About a six room Chelsea House, he says "Whilst not wishing to gloss over its slum-like qualities we ought to mention that our clients will only sell to a person with the taste and means to restore it properly. A foul little garden at the back, only £6,500."

"Fashionable" Chelsea comes in for a bashing in another: "It attracts predatory businessmen, with their awful wives & poorer envious detractors. All being poisoned by the filthy effluvia of Lots Road Power Station, the Gas works and a strong whiff from Battersea Power Station."

He wasn't always scathing, describing a sunny luxury flat overlooking lovely ancient trees as "well fit" , another top floor flat as "WIZARD", in capital letters for full effect, and the bathroom of a former Archers actress luxury Mayfair home "an ablutionist's dream".

But while the London property market might be big enough to make room for a character like Brooks, would such a straight-talking estate agent last long in Irish market? Would clients stand for having their house called a grubby old ruin or the area they live in dismissed as "fashionable but sordid"? Probably not, but surely there's a case for telling the truth without taking it to extremes.

One estate agent with a thriving business has done just that. Steve Symes of Green Valley Properties, which specialises in finding and selling remote rural properties in Co Clare, Co Cork and South Galway, prides himself on his no-nonsense approach.
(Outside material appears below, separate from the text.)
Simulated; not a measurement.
{"formula": "Mg2NiH4", "space_group": "C2/c", "property": "phonon spectrum", "method": {"name": "harmonic phonons by finite displacements in r²SCAN", "program": "The DFT code for the forces and phonopy 4.13 for the interpolation, with our own scripts for the force constants and sums", "known_error": "In our tests of r²SCAN on insulators without moments, the highest optical frequency at Γ, without any longitudinal shift, was typically 1.3% from the measured one (91 crystals) and the entropy at 298 K 1.2% (62), with nine in ten within about 6 and 4%, but one soft polar mode was 30% too low."}, "notes": ["The force constants are from frozen waves at 6 distinct wavevectors, on a superlattice that is at least 12 Å across.", "The LO–TO splitting is from Born charges and ε∞ found by perturbation theory with r²SCAN.", "The sums over the modes are given whether or not the crystal survives to each temperature, and leave out anharmonicity and thermal expansion.", "An instability between the calculated wavevectors could be missed, as could a weak one to a uniform strain.", "The Debye temperature is that of a Debye spectrum with the same mean frequency, and can lie far from the usual one, which rests on the sound waves.", "The dispersion's lines are in the reciprocal axes of the conventional cell, and run from Γ up to the wave that doubles the primitive cell. A point with * is interpolated, which is least sure for the lowest branches, and can make a real mode imaginary. At ζ = 0 the longitudinal modes have their shift for that direction.", "Wavevectors q are in the reciprocal axes of the conventional cell.", "The remaining notes are on the crystal's structure and ground state.", "The gap in r²SCAN is typically 20 to 30% too narrow, by our tests."], "structure": {"cell": {"a": 14.259, "b": 6.349, "c": 6.426, "beta": 113.52}, "sites": [["Mg", "4e", 0, 0.025, 0.25], ["Mg", "4e", 0, 0.5275, 0.25], ["Mg", "8f", 0.236, 0.0129, 0.9207], ["Ni", "8f", 0.1202, 0.2301, 0.0822], ["H", "8f", 0.0116, 0.2921, 0.0554], ["H", "8f", 0.1235, 0.0106, 0.5771], ["H", "8f", 0.1385, 0.3146, 0.8776], ["H", "8f", 0.2093, 0.3059, 0.3025]], "relaxed_in": "r²SCAN", "starting_structure": "a calculated one from the Materials Project"}, "values": {"has_imaginary_modes": false, "highest_frequency_cm-1": 1818, "optical_frequencies_at_gamma_cm-1": [77, 104, 121, 123, 130, 137, 144, 163, 166, 172, 174, 179, 189, 191, 197, 201, 203, 207, 211, 213, 220, 232, 236, 236, 245, 254, 263, 270, 290, 295, 316, 318, 335, 430, 443, 476, 478, 489, 508, 521, 526, 576, 590, 641, 641, 644, 661, 666, 692, 694, 700, 712, 733, 788, 790, 790, 802, 820, 820, 842, 847, 868, 879, 880, 882, 1711, 1721, 1741, 1744, 1745, 1752, 1753, 1759, 1772, 1773, 1775, 1782, 1793, 1806, 1812, 1816], "frequencies_at_zone_boundary_cm-1": {"q = (1, 0, 0)": [46, 63, 78, 93, 98, 125, 130, 135, 139, 143, 156, 160, 164, 167, 171, 175, 178, 192, 194, 199, 205, 208, 213, 213, 232, 245, 256, 258, 263, 272, 273, 278, 317, 322, 338, 346, 421, 452, 473, 485, 502, 506, 518, 519, 555, 609, 614, 640, 654, 659, 671, 675, 688, 712, 722, 726, 776, 787, 793, 799, 823, 836, 848, 852, 868, 878, 880, 880, 1711, 1735, 1741, 1743, 1749, 1758, 1758, 1758, 1768, 1772, 1776, 1781, 1801, 1803, 1814, 1814], "q = (1/2, 1/2, 0)": [72, 79, 87, 110, 120, 125, 138, 146, 148, 156, 158, 162, 168, 173, 179, 192, 193, 197, 204, 206, 208, 216, 218, 220, 232, 234, 247, 248, 253, 266, 273, 276, 309, 310, 315, 318, 414, 439, 454, 489, 504, 507, 518, 523, 580, 609, 627, 634, 636, 663, 672, 686, 696, 704, 720, 733, 770, 787, 808, 816, 825, 833, 837, 837, 871, 877, 878, 880, 1717, 1718, 1737, 1741, 1747, 1756, 1758, 1764, 1768, 1771, 1775, 1781, 1807, 1809, 1813, 1816], "q = (1, 0, 1/2)": [82, 82, 105, 105, 120, 120, 139, 139, 151, 151, 162, 162, 180, 180, 183, 183, 190, 190, 207, 207, 209, 209, 218, 218, 239, 239, 241, 241, 265, 265, 285, 285, 295, 295, 317, 317, 452, 452, 465, 465, 503, 503, 530, 530, 579, 579, 629, 629, 640, 640, 684, 684, 705, 705, 733, 733, 787, 787, 799, 799, 815, 815, 851, 851, 867, 867, 883, 883, 1718, 1718, 1740, 1740, 1753, 1753, 1758, 1758, 1771, 1771, 1781, 1781, 1798, 1798, 1816, 1816], "q = (1/2, 1/2, 1/2)": [85, 116, 118, 120, 120, 129, 132, 139, 148, 151, 157, 172, 174, 185, 186, 196, 197, 201, 208, 211, 214, 221, 223, 228, 231, 234, 240, 241, 249, 260, 262, 271, 291, 298, 304, 313, 423, 429, 467, 472, 504, 508, 518, 518, 596, 600, 616, 623, 634, 637, 679, 688, 693, 715, 730, 743, 776, 777, 813, 815, 822, 831, 832, 842, 867, 870, 880, 883, 1718, 1727, 1734, 1745, 1745, 1751, 1751, 1757, 1763, 1769, 1777, 1784, 1803, 1811, 1813, 1817], "q = (0, 0, 1/2)": [95, 95, 104, 104, 112, 112, 144, 144, 150, 150, 160, 160, 172, 172, 186, 186, 196, 196, 199, 199, 215, 215, 222, 222, 232, 232, 238, 238, 266, 266, 278, 278, 308, 308, 316, 316, 451, 451, 472, 472, 489, 489, 536, 536, 576, 576, 632, 632, 644, 644, 688, 688, 701, 701, 736, 736, 784, 784, 794, 794, 833, 833, 840, 840, 870, 870, 882, 882, 1719, 1719, 1739, 1739, 1755, 1755, 1756, 1756, 1774, 1774, 1779, 1779, 1801, 1801, 1814, 1814]}, "dispersion_cm-1": {"(ζ, 0, 0)": {"ζ = 0": [0, 0, 0, 89, 104, 123, 124, 130, 137, 144, 163, 166, 172, 174, 179, 189, 193, 197, 203, 204, 207, 211, 213, 221, 232, 236, 245, 254, 263, 270, 290, 295, 303, 315, 318, 337, 430, 443, 476, 479, 489, 508, 521, 526, 577, 590, 641, 641, 646, 661, 666, 692, 694, 700, 712, 733, 789, 790, 790, 802, 820, 832, 842, 847, 868, 880, 882, 886, 1711, 1730, 1741, 1744, 1752, 1753, 1759, 1766, 1773, 1773, 1775, 1782, 1793, 1806, 1812, 1816], "ζ = 1/2*": [39, 41, 74, 86, 94, 116, 129, 136, 139, 147, 148, 163, 164, 171, 180, 184, 193, 193, 197, 202, 207, 210, 211, 220, 228, 240, 252, 258, 263, 271, 280, 285, 307, 327, 331, 336, 425, 448, 475, 480, 496, 507, 519, 523, 566, 596, 631, 642, 651, 658, 669, 682, 694, 708, 712, 732, 781, 787, 792, 801, 822, 834, 844, 849, 868, 878, 881, 883, 1711, 1732, 1741, 1744, 1751, 1755, 1757, 1764, 1770, 1771, 1778, 1781, 1797, 1804, 1814, 1815], "ζ = 1": [46, 63, 78, 93, 98, 125, 130, 135, 139, 143, 156, 160, 164, 167, 171, 175, 178, 192, 194, 199, 205, 208, 213, 213, 232, 245, 256, 258, 263, 272, 273, 278, 317, 322, 338, 346, 421, 452, 473, 485, 502, 506, 518, 519, 555, 609, 614, 640, 654, 659, 671, 675, 688, 712, 722, 726, 776, 787, 793, 799, 823, 836, 848, 852, 868, 878, 880, 880, 1711, 1735, 1741, 1743, 1749, 1758, 1758, 1758, 1768, 1772, 1776, 1781, 1801, 1803, 1814, 1814]}, "(0, ζ, 0)": {"ζ = 0": [0, 0, 0, 77, 104, 121, 123, 130, 137, 144, 163, 166, 173, 179, 184, 189, 191, 197, 201, 203, 211, 213, 217, 220, 232, 236, 245, 254, 263, 270, 281, 295, 310, 315, 319, 335, 430, 443, 476, 478, 489, 508, 522, 526, 576, 590, 641, 641, 643, 661, 672, 691, 694, 705, 712, 733, 788, 790, 797, 802, 820, 822, 842, 847, 868, 879, 880, 882, 1721, 1721, 1744, 1745, 1745, 1752, 1753, 1759, 1772, 1775, 1782, 1783, 1793, 1806, 1813, 1816], "ζ = 1/2*": [63, 83, 85, 102, 128, 132, 137, 141, 145, 153, 160, 160, 171, 180, 182, 192, 195, 197, 201, 202, 207, 215, 221, 222, 228, 234, 245, 256, 258, 262, 263, 284, 304, 305, 320, 322, 415, 439, 454, 490, 505, 505, 520, 522, 579, 607, 629, 634, 636, 663, 673, 684, 695, 708, 719, 732, 770, 787, 810, 814, 826, 831, 837, 838, 870, 877, 877, 881, 1716, 1720, 1738, 1742, 1747, 1756, 1756, 1766, 1769, 1770, 1772, 1782, 1807, 1808, 1813, 1816], "ζ = 1": [46, 63, 78, 93, 98, 125, 130, 135, 139, 143, 156, 160, 164, 167, 171, 175, 178, 192, 194, 199, 205, 208, 213, 213, 232, 245, 256, 258, 263, 272, 273, 278, 317, 322, 338, 346, 421, 452, 473, 485, 502, 506, 518, 519, 555, 609, 614, 640, 654, 659, 671, 675, 688, 712, 722, 726, 776, 787, 793, 799, 823, 836, 848, 852, 868, 878, 880, 880, 1711, 1735, 1741, 1743, 1749, 1758, 1758, 1758, 1768, 1772, 1776, 1781, 1801, 1803, 1814, 1814]}, "(0, 0, ζ)": {"ζ = 0": [0, 0, 0, 77, 104, 123, 127, 130, 137, 144, 165, 166, 172, 174, 179, 189, 192, 197, 203, 207, 209, 211, 213, 222, 232, 236, 245, 254, 263, 270, 290, 295, 304, 315, 318, 335, 430, 443, 476, 479, 489, 508, 521, 527, 577, 590, 641, 641, 650, 661, 666, 692, 694, 700, 712, 733, 789, 790, 790, 802, 820, 835, 842, 847, 868, 880, 880, 882, 1711, 1739, 1741, 1744, 1752, 1753, 1753, 1759, 1772, 1773, 1775, 1782, 1794, 1806, 1812, 1816], "ζ = 1/4*": [53, 56, 88, 96, 107, 125, 131, 131, 143, 148, 157, 169, 171, 173, 181, 188, 192, 196, 200, 203, 208, 211, 218, 231, 231, 233, 247, 252, 263, 266, 271, 289, 306, 313, 322, 325, 439, 453, 466, 481, 492, 494, 527, 535, 578, 581, 637, 641, 644, 646, 674, 692, 700, 705, 722, 734, 785, 790, 793, 797, 826, 835, 839, 845, 869, 875, 881, 883, 1711, 1734, 1738, 1744, 1750, 1754, 1756, 1758, 1773, 1774, 1776, 1782, 1796, 1805, 1813, 1815], "ζ = 1/2": [95, 95, 104, 104, 112, 112, 144, 144, 150, 150, 160, 160, 172, 172, 186, 186, 196, 196, 199, 199, 215, 215, 222, 222, 232, 232, 238, 238, 266, 266, 278, 278, 308, 308, 316, 316, 451, 451, 472, 472, 489, 489, 536, 536, 576, 576, 632, 632, 644, 644, 688, 688, 701, 701, 736, 736, 784, 784, 794, 794, 833, 833, 840, 840, 870, 870, 882, 882, 1719, 1719, 1739, 1739, 1755, 1755, 1756, 1756, 1774, 1774, 1779, 1779, 1801, 1801, 1814, 1814]}}, "density_of_states": {"bin_width_cm-1": 100, "percent_of_modes": [3, 18, 17, 4, 6, 6, 9, 7, 11, 0, 0, 0, 0, 0, 0, 0, 0, 15, 4]}, "mean_frequency_cm-1": 682, "mean_frequency_by_element_cm-1": {"Mg": 224, "Ni": 197, "H": 1032}, "debye_temperature_of_the_mean_frequency_K": 1308, "widest_gap_cm-1": 825, "branch_groups": [{"branches": 36, "range_cm-1": [0, 346], "kinetic_energy_percent": {"Mg": 65, "Ni": 32}}, {"branches": 8, "range_cm-1": [412, 540], "kinetic_energy_percent": {"H": 95}}, {"branches": 12, "range_cm-1": [555, 743], "kinetic_energy_percent": {"H": 98}}, {"branches": 8, "range_cm-1": [769, 852], "kinetic_energy_percent": {"H": 98}}, {"branches": 4, "range_cm-1": [864, 886], "kinetic_energy_percent": {"H": 99}}, {"branches": 12, "range_cm-1": [1711, 1784], "kinetic_energy_percent": {"H": 99}}, {"branches": 4, "range_cm-1": [1793, 1818], "kinetic_energy_percent": {"H": 100}}], "zero_point_energy_meV_per_atom": 126.8, "vibrational_free_energy_meV_per_atom": {"50 K": 127, "100 K": 126, "200 K": 119, "298 K": 107, "600 K": 43, "1000 K": -87}, "vibrational_entropy_J_per_K_mol_atoms": {"50 K": 0.7, "100 K": 3.3, "200 K": 9.1, "298 K": 14.1, "600 K": 25.9, "1000 K": 36.6}, "isochoric_heat_capacity_J_per_K_mol_atoms": {"50 K": 1.9, "100 K": 5.9, "200 K": 10.9, "298 K": 14.1, "600 K": 19.3, "1000 K": 22.2}, "isochoric_specific_heat_at_298_K_J_per_g_K": 0.889, "mean_on_site_force_constant_N_per_m": {"Mg": 86, "Ni": 264, "H": 80}, "rms_displacement_along_one_axis_at_298_K_Å": {"Mg": 0.106, "Ni": 0.082, "H": 0.171}, "rms_displacement_along_one_axis_at_0_K_Å": {"Mg": 0.061, "Ni": 0.043, "H": 0.148}, "rms_displacement_by_axis_at_298_K_Å": {"Mg": {"a": 0.114, "b": 0.103, "c": 0.107}, "Ni": {"a": 0.084, "b": 0.082, "c": 0.081}, "H": {"a": 0.179, "b": 0.169, "c": 0.174}}}, "measured": ["Measured: Debye temperature 520 K (Ni-site Debye temperature only, from gamma-ray scattering, nuclear resonant photon scattering)."], "ground_state": {"method": "r²SCAN", "program": "dft", "energy_above_hull_meV_per_atom": 0, "magnetic_order": "none"}, "notes_on_the_results": {"notes": ["The optical frequencies at Γ are without the shift of the longitudinal modes, which takes none above the highest.", "The zone's boundary is listed only where a wave doubles the cell. The softest mode there has 53% of its kinetic energy on Mg and 41% on Ni. H moves furthest."]}, "run_times": {"this_property": ["r²SCAN single point, 194 runs: from 8 s (28 atoms, 128 k-points) to 45 s (56 atoms, 64 k-points) on 16 vCPUs (AMD EPYC), summing to 92 min.", "r²SCAN DFPT permittivity and Born charges with their ground state (28 atoms, 60 k-points, further k-points of its own for the field's response): 45 s on 16 vCPUs (AMD EPYC).", "phonopy, phonon spectrum and thermal properties from given force constants (28 atoms): 41 s on 4 vCPUs (Intel Xeon).", "phonopy, phonon density of states from given force constants (28 atoms): 17 s on 4 vCPUs (Intel Xeon).", "phonopy, phonon dispersion from given force constants (28 atoms): 2 s on 4 vCPUs (Intel Xeon).", "Together these used 25 vCPU-hours."]}}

A look at his website confirms this. An ad for a €12,700 site in Co Cork says it has "a pile of stones, vaguely house-shaped, covered in briars with a tree growing out the middle on circa 1/3 acre in a very quiet hilly location on Cork/Kerry/Limerick border. Neglected for decades." A €300,000 house in Killaloe, Co Clare is a "large proportioned 'no frills' bungalow with two large bedrooms in elevated location . . . ". A €55,000 house in Kilrush, Co Clare is "a good example of one of the few remaining mud houses still standing in West Clare. Over 150 years old . . . This is a property for the dedicated enthusiast who wishes to restore, and is not for sale to anyone who has notions of demolition and replacement." So if a property really is charming and keenly priced , who are you most likely to believe? The estate agent who tells the truth or the one who constantly forgets to mention details like rat infestation or an adjacent high security prison?